Query Classifier
The Query Classifiers in Haystack distinguish between three different classes of queries: keywords, questions, and statements. Based on its classification, it can route the query to a specified branch of the Pipeline. By passing on queries to Nodes that are more suited to handle them, you get better search results.
For example, the Dense Passage Retriever is trained on full questions and so it works best if you only pass questions to it. By choosing also to pass keyword queries to a BM25 Retriever, such as the ElasticsearchRetriever, you can reduce the load on the GPU-powered Dense Passage Rertriever.
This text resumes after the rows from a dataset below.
Task: estimate the PET-OMAD-S (machine-learned potential) result for tetragonal Ir2LaGeSi [I4mm].
Answer: formation energy from the elements -0.96 eV atom⁻¹

Q: What does r²SCAN+rVV10 give for a neutral Bi-on-In antisite (next to 4 Ag, 3 Bi and 8 In) in Ag2In3Bi [Fmm2] (36-atom cell, from the pure elements)?
A: The E_f is 0.42 eV.

Q: What does PBEsol give for orthorhombic InZnNO [Pca21]?
A: The formation energy from the elements is -0.70 eV atom⁻¹.

Q: What does MACE-MPA-0 (machine-learned potential) give for the (010) surface of CoNiSi2 [Pmc21] (17.3 Å film)?
A: The γ_surf is 2.96 J/m².

Q: What does N12-SX give for orthorhombic AlCsH2(100) [Cmcm] (5.9 Å film)?
A: The calculated bandgap energy is 0.85 eV.

Task: estimate the PBEsol result for neutral In on the Sc site in cubic InCoIrSc [F-43m] (32-atom cell, from the pure elements).
Answer: E_f 1.82 eV

Q: What does r2SCAN give for trigonal Au4Y2Mg3(10-10) [P-3m1] (16.4 Å film) (remark: doubtful: the cells may differ in a second way, such as a distortion that only some of them made, so their differences needn't come from the stated change)?
A: The work function Φ is 3.44 eV.

Task: estimate the r2SCAN result for trigonal ordered Hf0.5Zr1.5N [P-3m1].
Answer: density of electronic states g(E) within roughly 0.4 eV on either side of the Fermi level 0.669 states/eV per atom

Q: What does PBEsol give for hexagonal Ga3Pd2Y3Ge(10-10) [P-62m] (6.4 Å film)?
A: The γ_surf is 1.48 J/m².

Task: estimate the PBEsol result for a neutral Zr vacancy in Zr2PtPdGa2 [P-6m2] (36-atom cell).
Answer: density of electronic states g(E) within roughly 0.4 eV on either side of the Fermi level 0.608 states/eV per atom

Q: What does PBEsol give for Se substituting for Ge in Ni2GeO4 [Fd-3m] (1 in 8)?
A: The total spin moment ms of the cell is 32 μB and the maximum local spin moment is 1.562 μB.

Task: estimate the r2SCAN result for a neutral missing Ti atom (13-fold site) in hexagonal Ga2CuTi6 [P-62m] (27-atom cell, from the pure elements).
Answer: E_f 2.89 eV

Task: estimate the rev-vdW-DF2 result for tetragonal Al3Rh2Nb(110) [P4/mmm] (10.4 Å film) (remark: doubtful: it includes the strain energy of another functional's geometry).
Answer: γ_surf 2.11 J/m²

Q: What does LDA give for trigonal Cu2UP2(11-20) [P-3m1] (3.8 Å film)?
A: The work function Φ is 4.05 eV.

Q: What does PBEsol give for rhombohedral Ga4Cu2NiSr(10-10) [R-3m] (3.6 Å film)?
A: The density of electronic states g(E) within roughly 0.2 eV on either side of the Fermi level is 0.564 states/eV per atom.

Q: What does MACE-MPA-0 (machine-learned potential) give for tetragonal PdIrGe [P4/nmm]?
A: The formation energy from the elements is -0.26 eV atom⁻¹.

Task: estimate the HSE06 result for neutral In on the Pd site (site 4 of 5) in tetragonal InPd14Sb [P4/mmm] (32-atom cell, from the pure elements) (remark: doubtful: it includes the strain energy of another functional's geometry).
Answer: E_f -2.56 eV

Q: What does r2SCAN give for MgHgZnS3 [Imm2]?
A: The atomic volume is 22.6 Å³/atom.

Q: What does HSE06 give for Cl substituting for O in Cs3IrO4 [I4/mmm] (1 in 16)?
A: The calculated maximum gap around the Fermi energy is 1.296 eV, the calculated energy gap between occupied and unoccupied states is 1.296 eV, the total spin moment ms of the cell is 7 μB and the maximum local spin moment is 0.811 μB.

Task: estimate the HSE06 result for hexagonal RuO3 [P6322] (remark: doubtful: it includes the strain energy of another functional's geometry).
Answer: formation energy from the elements -0.43 eV atom⁻¹

Q: What does optPBE-vdW give for monoclinic Rh2Ta [C2/m]?
A: The density of electronic states g(E) within roughly 0.4 eV on either side of the Fermi level is 1.145 states/eV per atom.

Q: What does PBEsol give for tetragonal ordered Sc0.8Al0.2N [I4/m]?
A: The calculated energy gap between occupied and unoccupied states is 0.165 eV.

Q: What does MEAM (force field) give for MnFe4 [I4/mmm]?
A: The elastic stiffness c44 is 110.9 GPa, the polycrystalline Poisson's ratio ν (Hill average) is 0.290, the polycrystalline longitudinal sound velocity is 5.866 km s⁻¹, the speed of sound (shear waves, polycrystal) is 3.192 km s⁻¹ and the Debye temperature from elastic constants is 465.2 K.

Task: estimate the r²SCAN+SOC result for monoclinic Ni2CoSe4(001) [C2/m] (5.3 Å film).
Answer: work function Φ 5.35 eV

DFT results

[HSE06] GaSc2Zn (P4/mmm): DOS near E_F (about ±0.2 eV) = 0.450 states/eV per atom, average electron speed at the Fermi level = 5.157 10⁵ m/s
[r2SCAN+rVV10] lithium gallium sulfide (LiGaS2) (I-42d), fixed LiInS2 cell: calculated lowest direct bandgap = 3.007 eV [experiment: unstrained LiGaS2 (orthorhombic Pna21): band gap = 4.15 eV (single crystal, optical absorption)]
[PBEsol] HgTe2Zn (Pmc2_1): minimum optical phonon frequency ω_min at the Γ point (imaginary modes negative) = 20.29 cm^-1, orientation-averaged phonon thermal conductivity at 300 K = 1.893 W/m·K, lattice thermal conductivity (κ_xx + κ_yy + κ_zz)/3 at 300 K with one isotope per element = 1.905 W/m·K
[r2SCAN] MgCd2BeSe4 (Pm): minimum optical phonon frequency ω_min at the Γ point (imaginary modes negative) = 31.75 cm^-1, relative permittivity ε_r (electronic contribution, averaged over directions) = 5.592, long-wavelength refractive index n_∞ averaged over polarisation directions = 2.365
[r2SCAN] AlAs4GaIn2 (I-42m) (remark: without LO-TO splitting): highest phonon wavenumber at q = 0 (without LO–TO splitting) = 332 cm^-1
[r2SCAN] FeNb5 (P4/mmm), under biaxial strain of -0.8% in the (001) plane: strain perpendicular to the (001) plane = 0.838 %
[MACE-MPA-0 (machine-learned potential)] Au8Cr (I4/mmm): VRH shear modulus G = 24.26 GPa, Hill-averaged Young's modulus = 68.67 GPa, elastic tensor component C11 = 172.4 GPa, elastic tensor component C12 = 109.0 GPa, elastic tensor component C13 = 125.2 GPa, elastic tensor component C33 = 152.9 GPa
[PBEsol] Y3C2 (P-3m1): enthalpy of formation = -0.33 eV/atom
[r2SCAN+SOC] AsLa2Pt2Sb (C2/m): V/N = 24.0 Å³ per atom
[M08-HX] As3Ca4Cs (P4/mmm): calculated lowest direct bandgap = 3.323 eV
[r2SCAN+D3(BJ)] HfSe4Sn2Te4Zr (C2/m): V/N = 28.4 Å³ per atom
[r2SCAN] Cd2MgSe6Zn3 (P3m1), fixed MgCd2Zn3S6 cell: relative permittivity ε_r (electronic contribution, averaged over directions) = 6.030, long-wavelength refractive index n_∞ averaged over polarisation directions = 2.455
[PET-OMat-S (machine-learned potential)] AlAsGa2Sb2 (Imm2): Debye temperature from elastic constants = 277.7 K
[r2SCAN+SOC] iron monosilicide (FeSi) (P6/mmm): calculated E_g = 0.00 eV [experiment: FeSi (cubic): band gap = 0.06 eV (approximate, at or below 100 K; gap disappears on warming)]
[r2SCAN+rVV10] Sn3S2Se2Te2 (P3m1) (remark: without LO-TO splitting): highest phonon wavenumber at q = 0 (without LO–TO splitting) = 299 cm^-1
[r2SCAN] HfNiPtZn (F-43m), +2% equibiaxial strain in (111), other strain components zero: DOS near E_F (about ±0.2 eV) = 0.542 states/eV per atom, average electron speed at the Fermi level = 5.446 10⁵ m/s, E_strain = 14.31 meV/atom, mean in-plane stress (negative in compression) = 7.219 GPa
[WC] CrIr3 (Pm-3m): V/N = 13.6 Å³ per atom
[PBEsol] Cd2HgZn3S6 (P3m1) (remark: doubtful): relative permittivity ε_r (electronic contribution, averaged over directions) = 6.913, orientation-averaged phonon thermal conductivity at 300 K = 3.122 W/m·K, κ_ph(300 K) perpendicular to the c axis = 3.941 W/m·K, lattice thermal conductivity κ_L along c at 300 K = 1.484 W/m·K, lattice thermal conductivity (κ_xx + κ_yy + κ_zz)/3 at 300 K with one isotope per element = 3.208 W/m·K, long-wavelength refractive index n_∞ averaged over polarisation directions = 2.629
[r2SCAN] GaLiSSe (I2_12_12_1), under biaxial strain of +1.5% in the (001) plane: minimum optical phonon frequency ω_min at the Γ point (imaginary modes negative) = 91.30 cm^-1, relative permittivity ε_r (electronic contribution, averaged over directions) = 4.941, long-wavelength refractive index n_∞ averaged over polarisation directions = 2.223
[PBEsol] AgLu2Zr2 (I4/mmm): K_0 = 81 GPa
[r2SCAN] Al2BAs3 (P3m1), at 4.5 GPa (remark: doubtful: two programs disagree under PBEsol): lattice thermal conductivity κ_L along c at 300 K = 38.31 W/m·K
[MACE-MPA-0 (machine-learned potential)] Au3Pd (P6_3/mmc): V/N = 17.4 Å³ per atom
[r2SCAN-L] LaNiP2Ru (I-4m2): V/N = 17.2 Å³ per atom
[HSE06] SnCoGe (F-43m) (remark: doubtful: it includes the strain energy of another functional's geometry): enthalpy of formation = 0.14 eV/atom
[LDA] TiCu2Al (Fm-3m): enthalpy of formation = -0.34 eV/atom
[r2SCAN+D3(BJ)] CaHf2N4Sr (P4mm), under biaxial strain of -0.8% in the (001) plane: V/N = 15.9 Å³ per atom
[r2SCAN] AlBaPdSi2 (I4mm): enthalpy of formation = -0.49 eV/atom
[PBEsol] HfTaW2Mo4 (P4/mmm): DOS near E_F (about ±0.2 eV) = 0.567 states/eV per atom, VRH shear modulus G = 108.3 GPa, Hill-averaged Young's modulus = 284.6 GPa, elastic tensor component C11 = 390.8 GPa, elastic tensor component C12 = 210.9 GPa, elastic tensor component C13 = 164.5 GPa
[AK13] Ga2HfMgO6 (R3), uniaxial strain ε = +1.2% along [11-20]: calculated lowest direct bandgap = 4.796 eV
[BEEF-vdW] barium arsenide (Ba3As2) (P-3m1): enthalpy of formation = -1.11 eV/atom
[r2SCAN] wurtzite indium(III) antimonide, under biaxial strain of -4.5% in the (0001) plane: V/N = 32.9 Å³ per atom [experiment: unstrained InSb (F-43m): volume = 34.12 Å³/atom (diffraction)]
[HSE06+D3(BJ)] S8TiZr3 (R-3m), P = 4 GPa: calculated E_g = 0.73 eV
Calculated properties

| Crystal | Case | Method | Remark | Result |
|---|---|---|---|---|
| gaseous InF2I⁺ | doublet, cation of: difluoroiodoindium | ωB97X-D3(BJ) | - | In-F distance (center to ligand) 1.883 Å; In-I distance 2.781 Å; F-In-F angle 151 degrees; smallest F-In-I angle 104 degrees; largest F-In-I angle 105 degrees |
| dissociative (e,2e) reaction of gas-phase TaS2 leading to neutral TaS and the S⁺ ion | - | ωB97M-V//ωB97X-D3(BJ) | not checked against measurements; a ground state's spin is unsure | thermochemical threshold energy at 0 K 15.45 eV |
| V_O–S complex near the a-Al2O3/a-InGa3Zn2O8 interface | 0.3 Å into the amorphous InGa3Zn2O8 from interface 1 | hybrid DFT (HSE06) | one site in one model; not checked against measurements | binding energy (positive if bound) relative to a free S atom (charge 0 before and after) 3.55 eV |
| vanadium on Mo's site beside a vacancy of Te in free-standing monolayer 2H-MoTe2 | - | r2SCAN+rVV10 with spin–orbit coupling | such values missed their lab check | transition level above valence band (+1/0) -0.14 eV; transition level below conduction band (+1/0) 1.17 eV; transition level relative to the vacuum level (+1/0) -5.08 eV; transition level above valence band (0/-1) 0.40 eV; transition level below conduction band (0/-1) 0.63 eV; transition level relative to the vacuum level (0/-1) -4.54 eV |
| EtOH adsorbed on hydroxylated monoclinic HfO2(001), with 7.6 bridging OH per nm² | coverage 0.95 per nm², intact | HSE06-D3//r2SCAN+rVV10 | not checked against measurements | adsorption energy (negative if bound) -1.13 eV |
| a free-standing (101) film of 8 cation layers cut from polar orthorhombic (Pca21) ZrO2 | polar axis c, with 3 × (O replaced by NH) on each face per 37 Å² cell, faces named by its polarization as cut | r2SCAN+rVV10 | not checked against measurements | energy of the crystal that it was cut from relative to the bulk monoclinic (P21/c) phase 34.8 meV per cation |
| reaction cyclo[C(CF3)CHC(CF3)OSiHO]* → SiHOC(CF3)(CHC(CF3)(O))* on Ir(211) | - | r2SCAN+rVV10//rev-vdW-DF2 | the same calculation in rev-vdW-DF2 missed its lab check | activation barrier from the adsorbed reactant 0.69 eV |
| bare NiSi (010) substrate (Pnma axes, b < a, c) | surface Si atom (bonded to 4 Ni and Si, and to C of the adsorbate; level with the adsorbate-free surface's top heavy atom) beside intact adsorbed HCOOH, coverage 0.89 per nm² | r2SCAN on r2SCAN+rVV10 geometries | the thin slab distorts; the surface is metastable, as it has a lower form | Bader charge of Si (ground state) 0.89 e; Bader charge of Si (with the core hole, counting its charge) -0.01 e |
| α-cristobalite SiO2(101) slab bearing 4.9 single silanols (≡Si-OH) per square nanometer of surface | band of the symmetric Si-O stretch of O bonded to two Si (mixed with the motion of the slab's own bonds; skeletal bend at Si bonded to C and three O; one mode per cell) at the reacting site after the step O-H* + SiPh(OMe)3 → O-SiPh(OMe)2* + MeOH, 1.6 nm² cell | DFT-PBEsol | the product may have lower forms | mean length of the stretching bonds 1.622 Å |
| Si(100)-(2×1), with one H on each dimer atom | band of the umbrella of CH3 bonded to Si (3 modes per cell) at the reacting site after the step Si-H* + SiMe3(NMe2) → Si-SiMe3* + HNMe2, 1.2 nm² cell | rev-vdW-DF2 | not checked against measurements; the product may have lower forms | infrared intensity (per cell, field normal to the surface) 5.7 km/mol |
| In-Ga-Zn oxide (amorphous, 3:1:2 metal atomic ratio) | O atom (bonded to 2 In and 1 Ga; 3.99 Å from the defect) at interstitial H (charge +1; as a hydroxyl; nearest metals Zn at 2.3 Å, Ga at 2.4 Å, Zn at 2.7 Å, In at 2.8 Å and Ga at 2.9 Å) | HSE06 on r2SCAN geometries | such values missed their lab check; a learned potential made the glass | quadrupole coupling C_Q of ¹⁷O 5.62 MHz |
| clean (110) facet of W | HfCl4 adsorbed on a full inhibitor layer of acetylacetone (enol) (bound by Hacac → C5H7O2* + ½ H2; 2.7 per nm²), 1.48 nm² cell | transition-state theory on optB88-vdW//r2SCAN+rVV10 | not checked against measurements; with estimated vibrations | log10 of the rate constant of molecular desorption in s⁻¹ (150 °C) 12.1; log10 of the rate constant of molecular desorption in s⁻¹ (250 °C) 13.0 |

## monoclinic Au₂Ag₅PdIn₂ (space group No. 6)
LAK results
remark: doubtful: it includes the strain energy of another functional's geometry
E_form: 0.1 eV/atom

## chromic bromide, isolated sheet
r2SCAN meta-GGA results
remark: doubtful: it includes the strain energy of another functional's geometry
E_form: -1.2 eV/atom

## orthorhombic scandium orthotantalate (space group No. 36)
SevenNet-0 (machine-learned potential) results
average volume per atom: 13 Å³ per atom

## monoclinic Ga₃Sn (space group No. 8)
DFT (PBE) results
E_form: 0.0 eV/atom

## wurtzite indium mononitride(112̄0) slab (space group No. 186), 5.3 Å thin film
DFT (PBEsol) results
avg. NN distance rNN: 2.089 Å
geometric slab thickness excluding atomic radii: 3.633 Å
separation of the closest pair of atoms: 2.062 Å

## hexagonal CaPd₅ (space group No. 191), substitutional Cd impurity at the Ca site, 1-in-6 replacement
PET-OMAD-S (machine-learned potential) results
substitutional energy: 2.4 eV

## α-cristobalite silicon(IV) oxide(001) slab (space group No. 92), 15.8 Å thin film
BKS (force field) results
surface formation energy: 3.1 J/m2
expt.: SiO2 (amorphous): mean surface energy = 0.26 J/m² (296 K, total surface energy (enthalpy), heat of solution)

## NbMoSe3Te (space group P3m1), Cl substituting for Se (site 1 of 3), 1 in 12
MACE-MPA-0 (machine-learned potential) results
remark: doubtful: it includes the strain energy of another functional's geometry
substitutional energy: 0.4 eV

## MnP-type NiSi (space group Pnma), (001) surface, 11.3 Å film
DFT-LDA results
electron work function: 4.7 eV
expt.: NiSi (Pnma): work function = 4.7 eV

## rhombohedral GeSb₂SeTe₃ (space group No. 160), isolated sheet, 1-layer-thick film
rev-vdW-DF2 results
cleavage energy: 0.4 J/m2

## HfZrSi2 (space group P21/m)
DFT (PBE) results
separation of the closest pair of atoms: 2.471 Å

## rhombohedral SnGeSeTe (space group No. 160)
SevenNet-l3i5 (machine-learned potential) results
average volume per atom: 29 Å³ per atom

## α-GeTe (space group R3m), Sb substituting for Te, 1 in 16
r2SCAN+rVV10 results
calculated E_gap (HOMO-LUMO): 0.000 eV

## Ga₆Te₄SeS, isolated sheet
HSE06 hybrid DFT results
remark: doubtful: it includes the strain energy of another functional's geometry
mixing energy relative to isostructural Ga₃Te₂Se and Ga₃Te₂S sheets: 0.449 meV per atom

## TlSe-type thallium indium telluride(100) slab, 12.6 Å thin film
r2SCAN meta-GGA results
EA: 4.4 eV

## CeAgZnAs2 (space group P3m1), neutral Ag-on-As antisite (4-fold site), 30-atom cell, from the pure elements
DFT (PBE) results
defect formation enthalpy ΔHf: 2.5 eV

## monoclinic RuIr₅(100) slab (space group No. 12), 8.8 Å thin film
r2SCAN meta-GGA results
remark: doubtful: it includes the strain energy of another functional's geometry
surface formation energy: 2.5 J/m2

## FeS, sheet
DFT (PBE) results
length of lattice vector a: 3.590 Å
avg. NN distance rNN: 2.170 Å
separation of the outermost nuclei along the surface normal: 2.437 Å
mean bond length at the S site for 4-fold coordination: 2.170 Å

## aktashite (Cu₆Hg₃As₄S₁₂), neutral As vacancy (site 2 of 2), pure-element reservoirs, 25-atom supercell
DFT (PBE) results
remark: doubtful: it includes the strain energy of another functional's geometry
defect formation enthalpy ΔHf: 1.2 eV

## monoclinic TaNbO₅ (space group No. 12)
DFT (PBEsol) results
calculated density: 6.100 g/cc
avg. NN distance rNN: 1.926 Å
length of lattice vector a: 7.672 Å
b-axis lattice constant: 7.713 Å
unit cell dimension c: 6.799 Å
∠(a, c) of the conventional cell: 106.7 °

## orthorhombic PtNiSi₂(010) slab (space group No. 26), 17.3 Å thin film
DFT (PBEsol) results
electron work function: 4.8 eV

## FeCoNi (space group Imm2), (010) surface, 8.8 Å film
DFT (PBEsol) results
density of electronic states g(E) within roughly 0.2 eV on either side of the Fermi level: 1.175 states/eV per atom
spin polarization near the Fermi level: -68.47 %
largest on-site spin moment: 2.805 μB

## chalcopyrite magnesium silicon nitride, substitutional Al impurity at the Si site, dopant: Al, 25%
DFT (PBEsol) results
net spin magnetization integrated over the cell: 1 μB
largest on-site spin moment: 0.146 μB

## chalcopyrite CGSe(110) slab (space group No. 122), 5.9 Å thin film
r2SCAN meta-GGA results
remark: doubtful: it includes the strain energy of another functional's geometry
surface formation energy: 0.4 J/m2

First-principles data

LAK gives gamma′-AlPt₃ (-1.6% biaxial strain in the (110) plane) an electronic density of states near the Fermi level (within about 0.2 eV) of 0.655 states/eV per atom, an average v_F of 3.976 10⁵ m/s, a strain energy per atom of 8.748 meV/atom and an average in-plane stress (σ_xx + σ_yy)/2 (tensile > 0) of -5.739 GPa.

LDA gives orthorhombic PtLi₂Sr in Cmcm, #63 an electronic density of states near the Fermi level (within about 0.2 eV) of 0.299 states/eV per atom.

BEEF-vdW gives orthorhombic Y₅As₄Te in Immm, #71 (on the lattice of Sc5As4Te) an electronic density of states near the Fermi level (within about 0.2 eV) of 0.165 states/eV per atom.

PBEsol gives orthorhombic Ni₂CoRu in Imm2, #44 (-0.75% uniaxial strain along [001]) an electronic density of states near the Fermi level (within about 0.2 eV) of 1.523 states/eV per atom, an average v_F of 2.174 10⁵ m/s, a spin polarization near the Fermi level of -10.01 %, a largest atomic spin magnetic moment of 1.500 μ_B, a strain energy per atom of 0.746 meV/atom and a uniaxial stress (+ tensile, − compressive) of -2.280 GPa.

SCAN gives Co2NiAl in Fm-3m (-1.6% uniaxial strain along [111]) an electronic density of states near the Fermi level (within about 0.2 eV) of 0.309 states/eV per atom, an average v_F of 5.247 10⁵ m/s, a spin polarization near the Fermi level of 26.20 % and a largest atomic spin magnetic moment of 1.238 μ_B.

HSE06 predicts that HfTi3Bi2P2 in P3m1 has an electronic density of states near the Fermi level (within about 0.2 eV) of 0.264 states/eV per atom.

r2SCAN gives tetragonal ReNb₈ in I4/mmm, #139 an electronic density of states near the Fermi level (within about 0.2 eV) of 1.088 states/eV per atom, a Hill shear modulus of 27.58 GPa, a Hill Young's modulus E_H of 78.99 GPa, an elastic constant C11 of 277.5 GPa, an elastic constant C12 of 134.5 GPa and an elastic constant C13 of 159.6 GPa.

PBEsol gives orthorhombic GaZnY in Imm2, #44 (-2% uniaxial strain along [001]) an electronic density of states near the Fermi level (within about 0.2 eV) of 0.629 states/eV per atom, a strain energy per atom of 3.259 meV/atom and a uniaxial stress (+ tensile, − compressive) of -2.482 GPa.

PBEsol gives orthorhombic ZnGaMn₄ in Cmmm, #65 (on the lattice of Mn4GaAl) an electronic density of states near the Fermi level (within about 0.2 eV) of 0.884 states/eV per atom.

WC predicts that trigonal cuprous selenide (Cu₂Se) in P3̄m1, #164 has an electronic density of states near the Fermi level (within about 0.2 eV) of 0.439 states/eV per atom, an elastic constant C11 of 148.7 GPa, an elastic constant C12 of 86.52 GPa, an elastic constant C13 of 75.58 GPa, an elastic constant C33 of 108.0 GPa and an elastic constant C44 of 10.78 GPa.

AM05 gives LaFeO3 in Pm-3m an electronic density of states near the Fermi level (within about 0.2 eV) of 0.477 states/eV per atom, a spin polarization near the Fermi level of -62.65 % and a largest atomic spin magnetic moment of 2.234 μ_B. In experiments on LaFeO3 (Pnma), the ordered moment is 4.6 μB (for Fe).

AM05 predicts that monoclinic Ta₅Sb in P2/m, #10 has an electronic density of states near the Fermi level (within about 0.2 eV) of 0.688 states/eV per atom.

LDA predicts that tetragonal Al₅SiS₄ in I4/m, #87 (at 4 GPa) has an electronic density of states near the Fermi level (within about 0.2 eV) of 0.256 states/eV per atom.

PBEsol gives delta′-dititanium nitride an electronic density of states near the Fermi level (within about 0.2 eV) of 0.416 states/eV per atom.

r2SCAN predicts that tetragonal In₃CuZr₄ in P4/mmm, #123 has an electronic density of states near the Fermi level (within about 0.2 eV) of 0.560 states/eV per atom, a Hill shear modulus of 49.31 GPa, a Hill Young's modulus E_H of 127.8 GPa, an elastic constant C11 of 165.2 GPa, an elastic constant C12 of 64.63 GPa and an elastic constant C13 of 82.39 GPa.

OFR2 gives tetragonal NiCaO₂ in P4/mmm, #123 (at 4 GPa) an electronic density of states near the Fermi level (within about 0.2 eV) of 0.502 states/eV per atom, an average v_F of 2.467 10⁵ m/s, a spin polarization near the Fermi level of -54.55 % and a largest atomic spin magnetic moment of 0.309 μ_B.

MVS gives BaPbAu2As2 in P-3m1 (+0.8% biaxial strain in the (11-20) plane) an electronic density of states near the Fermi level (within about 0.2 eV) of 0.132 states/eV per atom.

LDA gives 1T-zirconium ditelluride in P3̄m1, #164 (+1.6% uniaxial strain along [1-100]) an electronic density of states near the Fermi level (within about 0.2 eV) of 0.325 states/eV per atom and an average v_F of 4.175 10⁵ m/s.

r2SCAN gives tetragonal RuCuCe₂Si₂ in P4̄m2, #115 (+0.75% biaxial strain in the (001) plane) an electronic density of states near the Fermi level (within about 0.2 eV) of 1.312 states/eV per atom, a spin polarization near the Fermi level of 52.59 % and a largest atomic spin magnetic moment of 0.950 μ_B.

OFR2 gives ScWMo4 in C2/m an electronic density of states near the Fermi level (within about 0.2 eV) of 0.667 states/eV per atom.

LDA predicts that tetragonal molybdenum monoboride (+1% uniaxial strain along [001]) has an electronic density of states near the Fermi level (within about 0.2 eV) of 0.339 states/eV per atom.

OFR2 predicts that Au5Sn in R32 has an electronic density of states near the Fermi level (within about 0.2 eV) of 0.282 states/eV per atom.

LDA gives orthorhombic PbZr in Cmcm, #63 an electronic density of states near the Fermi level (within about 0.2 eV) of 0.596 states/eV per atom and an average v_F of 3.045 10⁵ m/s.

PBEsol predicts that orthorhombic Ti₂WZrSi₄ in Pmmm, #47 has an electronic density of states near the Fermi level (within about 0.2 eV) of 0.620 states/eV per atom.

r2SCAN+rVV10 gives tetragonal CrW₄Nb₅ in P4/mmm, #123 an electronic density of states near the Fermi level (within about 0.2 eV) of 0.734 states/eV per atom.

HSE06 predicts that tetragonal Fe₅ZrHf₄ in P4/mmm, #123 has an electronic density of states near the Fermi level (within about 0.2 eV) of 0.120 states/eV per atom.

r2SCAN+D3(BJ) predicts that triclinic RuN₄ in P1̄, #2 (remark: doubtful: the average over energy may be far from the value at the Fermi level itself, and can even change the other way) has an electronic density of states near the Fermi level (within about 0.2 eV) of 0.266 states/eV per atom.

GAM gives monoclinic FeTaScGe₂ in C2/m, #12 (on the lattice of ScZrFeGe2) an electronic density of states near the Fermi level (within about 0.2 eV) of 0.629 states/eV per atom.

MS-B86bl predicts that PdTiNi2Ge2 in P-6m2 has an electronic density of states near the Fermi level (within about 0.2 eV) of 0.696 states/eV per atom.

r2SCAN predicts that rhombohedral HgZn₃MnZr in R3m, #160 (+0.8% uniaxial strain along [0001]) has an electronic density of states near the Fermi level (within about 0.2 eV) of 0.598 states/eV per atom, a spin polarization near the Fermi level of -24.82 % and a largest atomic spin magnetic moment of 3.823 μ_B.

v2-sregTM gives InGaNSb in P3m1 (at 12 GPa) an electronic density of states near the Fermi level (within about 0.2 eV) of 0.273 states/eV per atom.

PBEsol predicts that Fe2Pt3Ni2 in C2/m has an electronic density of states near the Fermi level (within about 0.2 eV) of 0.991 states/eV per atom, a spin polarization near the Fermi level of -44.08 % and a largest atomic spin magnetic moment of 2.879 μ_B.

Position in a Pipeline | At the beginning of a query Pipeline |
Input | Query |
Output | Query |
Classes | TransformersQueryClassifier SklearnQueryClassifier |
The Query Classifier will populate the metadata fields of the Query with its classification and can also route it based on this.
Query Types
Keyword Queries
Such queries don't have sentence structure. They consist of keywords and the order of words does not matter:
- arya stark father
- jon snow country
- arya stark younger brothers
Questions
In such queries users ask a question in a complete, grammatical sentence. A Query Classifier should be able to classify a query regardless of whether it ends with a question mark or not.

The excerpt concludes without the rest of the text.